* [Instructions for the task]:
Should a line in the entries below contain "orthorhombic", return that line.

◆ ◆ ◆

ZrGeSi₄N₈ in Pm
functional: PBEsol
a: 7.859 Å
unit-cell parameter b: 3.010 Å
cell parameter along the c axis: 7.887 Å
density ρ: 3.909 g cm⁻³
average nearest-neighbour interatomic distance: 1.762 Å
conventional-cell β: 117.9 °

rock-salt TaN
functional: LAK
volume per atom: 11 A^3/atom
lab value: TaN (P6/mmm): volume = 11.31 Å³/atom (diffraction)

MnCoNi6 in P4/mmm
functional: LAK
DOS(EF): 0.759 states/eV per atom
near-EF spin polarization: -65.40 %
largest atomic spin magnetic moment: 3.651 μB

Ruddlesden–Popper Li₂SrTa₂O₇ in I4/mmm
functional: PBE
calculated E_gap: 2.2 eV
lab value: band gap = 3.9 eV (powder, diffuse reflectance)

Simulation summary

At the DFT (PBEsol) level, NiAu (space group P4/nmm, no. 129) (remark: doubtful) shows an E_MAE (easy axis > 0) of 0.119 meV/atom.
According to rVV10, MnTe2 (space group P-3m1, no. 164) (remark: doubtful) has an E_MAE (easy axis > 0) of 0.815 meV/atom and a volumetric magnetocrystalline anisotropy K_mc (positive for easy axis, negative for easy plane) of 4.849 MJ/m³.
According to rVV10, Mn2Fe3Ge3 (space group R-3m) (remark: doubtful) has an E_MAE (easy axis > 0) of 0.020 meV/atom, a volumetric magnetocrystalline anisotropy K_mc (positive for easy axis, negative for easy plane) of 0.274 MJ/m³, an orbital moment m_orb of the most strongly magnetic element of 0.018 μ_B, an excess enthalpy over a mechanical mixture of Im-3m Mn5Ge3 and Im-3m Fe5Ge3 of -39.11 meV/atom, a Hill-averaged Poisson ratio of 0.274 and a longitudinal acoustic velocity (polycrystalline average) of 6.149 km s⁻¹.
At the DFT (PBEsol) level, the (0001) facet of Co (space group P6/mmm, no. 191) (t_film = 4.0 Å) (remark: doubtful) shows an E_MAE (easy axis > 0) of 0.130 meV/atom and an areal magnetocrystalline anisotropy energy density of the film (easy axis positive) of 0.789 mJ/m².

hexagonal perovskite Ta4Ba5O15, Br substituting for O (site 3 of 3), 1 out of 15 / DFT-HSE06 / calculated maximum gap around the Fermi energy: 3.974 eV / calculated E_LUMO − E_HOMO: 0.000 eV [expt.: Ta4Ba5O15 (P-3m1): band gap 4.06 eV (undoped)]
Pt4RuLa7 in Cm, no. 8, neutral La vacancy (site 1 of 7), 36-atom host supercell / DFT-HSE06 / electronic DOS in a window of about ±0.4 eV centered on the Fermi energy: 0.610 states/eV per atom
W3NbS6Se2 in P-6m2, no. 187, neutral Se on the W site (site 2 of 2), 36-atom host supercell / rVV10 / electronic DOS in a window of about ±0.4 eV centered on the Fermi energy: 0.309 states/eV per atom
GaCoTi2 (110) surface in P4/mmm, no. 123, film thickness 3.9 Å / DFT-r2SCAN / work function φ: 4.09 eV
CuBS2 in I-42d, no. 122, Ti substituting for Cu, 1 out of 10 / DFT-r2SCAN / net magnetic moment of the simulation cell (spin only): 2.926 μB / maximum atom-resolved spin moment: 1.567 μB
AgPt (010) surface in Pmmn, no. 59, film thickness 9.4 Å / HSEsol+SOC (remark: doubtful: the cells may differ in a second way, such as a distortion that only some of them made, so their differences needn't come from the stated change) / work function φ: 5.12 eV
Al3MoNb12 in Pmmm, no. 47, Ga substituting for Al (site 1 of 2), 1 out of 6 / DFT-r2SCAN / ΔE_sub: -0.07 eV
Al6Rh6SiGe2 in R-3, no. 148 / DFT-r2SCAN / electronic DOS in a window of about ±0.4 eV centered on the Fermi energy: 0.381 states/eV per atom / excess enthalpy over a mechanical mixture of P-3m1 Rh2Al2Si and P-3m1 Rh2Al2Ge: 0.755 meV/atom
Pt5ScSi in P4/mmm, no. 123, neutral Pt vacancy (11-fold site), 28-atom supercell, elemental reference states / TM (remark: doubtful: it includes the strain energy of another functional's geometry) / defect formation enthalpy ΔHf: 2.42 eV
ZnHgSeTe (11-20) surface in P3m1, no. 156, film thickness 6.4 Å / DFT-PBEsol / surface energy per unit area: 0.19 J/m2
Ca4RuO6 in R-3c / DFT-PBEsol (remark: doubtful) / electronic DOS in a window of about ±0.4 eV centered on the Fermi energy: 0.293 states/eV per atom
IrV6Ge in Pm-3, no. 200, neutral Ir vacancy, 32-atom supercell, elemental reference states / DFT-HSE06 (remark: doubtful: it includes the strain energy of another functional's geometry) / defect formation enthalpy ΔHf: 5.93 eV
In2Zn5Te6Se2 in Cm, no. 8 / PET-OMAD-S+D3(BJ) (machine-learned potential) / GH: 20.42 GPa / VRH-averaged elastic modulus E: 53.10 GPa / highest phonon frequency at q = 0 for the cell used in the calculation: 229.6 cm⁻¹ / excess enthalpy over a mechanical mixture of I-4m2 Zn5In2Se8 and I-4m2 Zn5In2Te8: 11.19 meV/atom / Poisson's ratio from the Hill-averaged bulk and shear moduli: 0.300 / longitudinal sound speed in the polycrystalline material: 3.466 km/s
ZnCuBa2 in P6_3/mmc, no. 194, Fe substituting for Cu, 1 out of 8 / DFT (LDA) (remark: doubtful: it includes the strain energy of another functional's geometry) / ΔE_sub: 1.49 eV
Ti5Si4 in P4_12_12, no. 92, Ga substituting for Si (site 2 of 2), 1 out of 16 / DFT-r2SCAN / electronic DOS in a window of about ±0.4 eV centered on the Fermi energy: 0.618 states/eV per atom
GaY5Se4 in I4/m, no. 87 / DFT-PBEsol / enthalpy of formation: -1.66 eV atom⁻¹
{"compound": "half-Heusler CoNbSb", "method": "LDA", "atomic volume [Å3/atom]": 16.8}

We ran r²SCAN on Rb2InSbTe4 (space group P2/m) (remark: doubtful: two programs disagree under PBEsol) and found that its hole mass (harmonic mean over directions) is 0.833 m_e.
We ran OFR2 on ZrSi2O6 (space group C2/m, No. 12) (remark: doubtful) and found that its hole mass (harmonic mean over directions) is 1.433 m_e.
We ran HLE16 on Mg6Se5S (space group P-62m) and found that its hole mass (harmonic mean over directions) is 0.597 m_e.
We ran TASK on CaPb2Cl6 (space group C2/m, No. 12) and found that its hole mass (harmonic mean over directions) is 2.815 m_e.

Q: What does DFT-r2SCAN give for HfZr2Co9 (R-3m)?
A: The formation energy per atom is -0.06 eV/atom.

Q: What does r²SCAN+D3(BJ) give for In2AlGaO6 (Cm)?
A: The D$_{calc}$ is 5.733 g/cc, the mean NN distance is 1.878 angstrom, the lattice parameter a is 14.75 angstrom, the lattice constant b is 3.238 angstrom, the c-axis lattice parameter is 5.123 angstrom and the lattice parameter β (conventional cell) is 91.17 degrees.

Task: estimate the rVV10 result for a nanosheet of ZrTe$_3$ (P2$_1$/m) (1L).
Answer: energy of cleavage 0.42 J m⁻²

Task: estimate the BEEF-vdW result for GaZn$_2$Nb (P4/mmm).
Answer: DOS within ~0.4 eV of E$_F$ 0.235 states/eV per atom

Q: What does PBEsol+DMFT give for Ni7Zn (Fm-3m)?
A: The largest screened d-shell local moment in the paramagnetic phase is 0.259 Bohr magnetons and the largest equal-time local magnetic moment of any d shell is 1.020 Bohr magnetons.

Q: What does DFT-r2SCAN give for LaYAuSi3 (Fmmm)?
A: The lattice parameter a is 8.211 angstrom, the lattice constant b is 8.661 angstrom and the c-axis lattice parameter is 14.30 angstrom.

Task: estimate the DFT-PBEsol result for $\mathrm{Si_{Ru}}$ in Al$_2$Ru (I4/mmm) (site fraction 1/9).
Answer: substitutional energy 3.32 eV

Q: What does DFT-HSE06 give for a (110)-oriented surface of Mn$_2$NbHf (P4/mmm) (d$_{slab}$ = 8.7 Å)?
A: The DOS within ~0.2 eV of E$_F$ is 0.518 states/eV per atom, the spin polarization near the Fermi level is -20.52 % and the largest local magnetic moment (spin contribution) is 3.519 Bohr magnetons.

First-principles data

Within r2SCAN, an O-on-S substitution (site 4 of 4) in Y2MnS4 (No. 36) (1 of 16 replaced) (remark: not the ground state) is found to have a net magnetic moment of the simulation cell (spin only) of 20 μB and a largest local spin magnetic moment μ_spin of 4.469 μB.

Simulation summary

compound & space group & theory & computed lowest direct bandgap including spin-orbit interaction [eV] \\
\hline
BaCaHfSnO6 & F-43m & DFT (r2SCAN) & 4.69 \\
monoclinic Cs2Mg2SnTe4 & C2/m & r2SCAN+rVV10 & 1.62 \\
monoclinic SrWN3 & C2/m & DFT (r2SCAN) & 1.67 \\
monoclinic GaIrS3 & P2_1/m & r2SCAN+rVV10 & 1.43 \\
Rb2WSe4 & Pnma & r2SCAN+rVV10 & 1.52 \\
monoclinic K2PbCd2Te4 & C2/m & r2SCAN+rVV10 & 1.44 \\
CsCaHfF7 & Cmcm & DFT (r2SCAN) & 7.56 \\
orthorhombic Tl5OCl2F & Cmc2_1 & r2SCAN+rVV10 & 1.81 \\
Rb5PTe & P4/mmm & r2SCAN+rVV10 & 0.66 \\
orthorhombic Ag2BiGaS4 & Pmn2_1 & DFT (r2SCAN) & 1.32 \\
monoclinic CsRbTlBr3 & P2_1/m & r2SCAN+rVV10 & 3.40 \\
K2ThBr4Cl2 & C2/m & r2SCAN+rVV10 & 4.49 \\
rhombohedral RbBiBe2Cl8 & R-3 & r2SCAN+rVV10 & 2.70 \\
cubic Rb2Po & Fm-3m & r2SCAN+rVV10 & 1.45 \\
Ba3Sb2 & R-3c & r2SCAN+rVV10 & 1.24 \\
rhombohedral Cu3AuS2 & R-3m & DFT (r2SCAN) & 1.56 \\
tetragonal Ti3Pt4As4 & I-42m & DFT (r2SCAN) & 0.96 \\
tetragonal HfTiGe2O8 & I-4m2 & DFT (r2SCAN) & 3.40 \\
tetragonal Li2BaPa2O7 & I4/mmm & DFT (r2SCAN) & 3.06 \\
tetragonal Li2La2O2TeSe & P4mm & DFT (r2SCAN) & 2.54 \\
Ba4As2IBr & P2/m & r2SCAN+rVV10 & 1.29 \\
monoclinic BiZnF5 & C2/c & DFT (r2SCAN) & 3.80 \\
monoclinic Na3Ba2PaS6 & C2/m & r2SCAN+rVV10 & 2.12 \\
monoclinic NaHgAlCl6 & C2 & r2SCAN+rVV10 & 4.02 \\
Cs2TiSnO4 & Pmmn & DFT (r2SCAN) & 3.23 \\
monoclinic K2Sr2USe6 & C2/m & r2SCAN+rVV10 & 0.80 \\
C13H16AuCl3N2 & P-1 & r2SCAN+rVV10 & 3.66 \\
monoclinic TaNbFe2Sb2 & Pm & DFT (r2SCAN) & 1.02 \\
monoclinic Tl(HF)2(AsF6)F2 & P2_1/c & r2SCAN+rVV10 & 2.76 \\
monoclinic Cs2Tl2Se3 & C2/m & r2SCAN+rVV10 & 0.63 \\
HfO(SO4) & C2/c & DFT (r2SCAN) & 5.13 \\
Rb2KBi2Cl9 & P321 & r2SCAN+rVV10 & 2.65 \\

Simulation summary

According to r²SCAN+U, FeTiTaO6 (iron titanium tantalum oxide) (Fdd2) has a density of 5.82 g/cm³ and an energy above competing phases of 16 meV/atom.

At the r²SCAN+rVV10 level, Nb2TiBaGe2Sb2 (Fmmm) shows a shear modulus of 39 GPa and a Young's modulus of 97 GPa.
* ordered Sb2Se1.5Te1.5, 2D sheet, +0.75% uniaxial strain along the shortest lattice vector: PET-OMat-S (machine-learned potential) energy relative to the unstrained cell 0.321 meV/atom, uniaxial stress, positive in tension 0.406 N/m
* CuGaAl (F-43m): r²SCAN (remark: without LO-TO splitting) highest zone-center phonon 267 cm-1
* Sn4Se5S3 (Cm), +2% biaxial strain in the (010) plane, other dimensions held: HSE06@PBE calculated smallest direct gap 1.062 eV
* W2SnS5Se, sheet: PBE mean distance to the nearest neighbour 2.456 Å, height between the outermost atoms 3.310 Å, lattice constant a 3.302 Å, lattice constant b 18.36 Å, mean distance from the Sn site to its 6 nearest neighbours 2.717 Å
* Zr8Mo4CN3 (P-3m1), at 4 GPa: r2SCAN+SOC density of states within about 0.4 eV of the Fermi level 0.876 states/eV per atom
* silicon carbide (P3m1), at a pressure of 4.5 GPa: GFN1-xTB (tight binding) calculated smallest direct gap 2.934 eV [measured: SiC (3C, F-43m) at ambient pressure: smallest direct gap = 5.8 eV (X5v-X1c critical point transition, assigned with band calculation, reflectivity)]
* LaBiSc2O6 (P4/mmm): HSE03 calculated smallest direct gap 2.720 eV
* BiSbSe3 (Cc), +2% biaxial strain in (100), no Poisson relaxation: WC energy relative to the unstrained cell 6.752 meV/atom, mean in-plane stress, positive in tension 1.907 GPa
* HfSSe (R3m), +2.4% uniaxial strain along [1-100]: PBE+D3(BJ) volume 23.1 Å³/atom
* NbW6 (Fmmm), uniaxial strain ∥ [001]: -1%: PET-OMat-S (machine-learned potential) energy relative to the unstrained cell 1.644 meV/atom, uniaxial stress, positive in tension -3.147 GPa
* EuTl4Te3 (I4/mcm): PBE+U formation energy -0.80 eV/atom
* CuCr4VS8 (F-43m), +3% biaxial strain in (001), no Poisson relaxation: PBE (remark: not the ground state) mean distance to the nearest neighbour 2.374 Å, shortest distance from Cr to its first shell of neighbours 2.392 Å, longest distance from Cr to its first shell of neighbours 2.504 Å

Calculated properties

Within vdW-DF-cx, SrO2 [I4/mmm] is found to have a lattice constant a of 3.521 Å and a lattice constant c of 6.667 Å. Measurements on it find a = 3.567, c = 6.616 Å (tetragonal CaC2 type).
spinel ZnCr2Se4 was studied in B3LYP, where its lattice constant a equals 10.706 Å. Experiment gives ZnCr2Se4 (Fd-3m) a = 10.443 Å (cubic).
Na2O2 [P-62m] was studied in MS2, where its lattice constant a equals 6.164 Å and its lattice constant c equals 4.437 Å. When it is measured, a = 6.22, c = 4.47 Å.
Within B3LYP, cubic Dy2O3 is found to have a lattice constant a of 10.693 Å. In the lab, it shows a = 10.667 Å (cubic C-type (bixbyite)).
trirutile ZnSb2O6 was studied in BLYP, where its lattice constant a equals 4.806 Å and its lattice constant c equals 9.507 Å. As measured, it has a = 4.67, c = 9.24 Å (ordoñezite).
Within DFT-HSE06, hexagonal Pd2Ge [P-62m] is found to have a lattice constant a of 6.595 Å and a lattice constant c of 3.575 Å. Experiment gives it a = 6.712, c = 3.408 Å (Fe2P type).
Rb2In2(Te4O10)(TeO3)2 [P-1] was studied in r2SCAN0, where its lattice constant a equals 5.778 Å, its lattice constant b equals 7.627 Å, its lattice constant c equals 11.165 Å, its cell angle α equals 79.13 degrees, its cell angle β equals 89.45 degrees and its cell angle γ equals 71.68 degrees.
C15 HfCo2 was studied in DFT-PBEsol, where its lattice constant a equals 6.768 Å. When it is measured, a = 6.898 Å (diffraction).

◆ ◆ ◆

* [Solution for this task]:
orthorhombic Tl5OCl2F & Cmc2_1 & r2SCAN+rVV10 & 1.81 \\
orthorhombic Ag2BiGaS4 & Pmn2_1 & DFT (r2SCAN) & 1.32 \\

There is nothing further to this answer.